EXERCISE DETAILS: When you reach the line containing "[measured] C2H5O2N (P21/c, 173" in the records below, start copying exactly, and stop once you have copied the line containing "[measured] MoO3 (P21/c): unit".

◆ ◆ ◆ ◆

Reported measurements

[measured] UReC2 (Pnma): unit cell = a = 5.49 Å, b = 3.22 Å, c = 10.74 Å
[measured] C2H5O2N (P21/c, 173 K): unit cell = 7.6 Å³ per atom
[measured] MnSn2 (I4/mcm): unit cell = a = 6.65 Å, c = 5.42 Å, 20.0 Å³ per atom
[measured] B3Ru7 (P63mc): unit cell = a = 7.47 Å, c = 4.71 Å, 11.4 Å³ per atom
[measured] MoO3 (P21/c): unit cell = 13.2 Å³ per atom
[measured] SrPd (Cmcm): unit cell = a = 4.19 Å, b = 11.31 Å, c = 4.52 Å
[measured] UCu5 (F-43m): unit cell = a = 7.04 Å
[measured] LaNbO4 (C2/c): unit cell = 13.9 Å³ per atom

Experimental results

## Sr3In2(GeO4)3 (at 589 nm)
Experimental results
refractive index: 1.859

## Rb2Fe(SO4)2(H2O)6 (at 431 nm, greatest principal value)
Experimental results
refractive index: 1.5088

◆ ◆ ◆ ◆

SOLVED EXERCISE:
[measured] C2H5O2N (P21/c, 173 K): unit cell = 7.6 Å³ per atom
[measured] MnSn2 (I4/mcm): unit cell = a = 6.65 Å, c = 5.42 Å, 20.0 Å³ per atom
[measured] B3Ru7 (P63mc): unit cell = a = 7.47 Å, c = 4.71 Å, 11.4 Å³ per atom
[measured] MoO3 (P21/c): unit cell = 13.2 Å³ per atom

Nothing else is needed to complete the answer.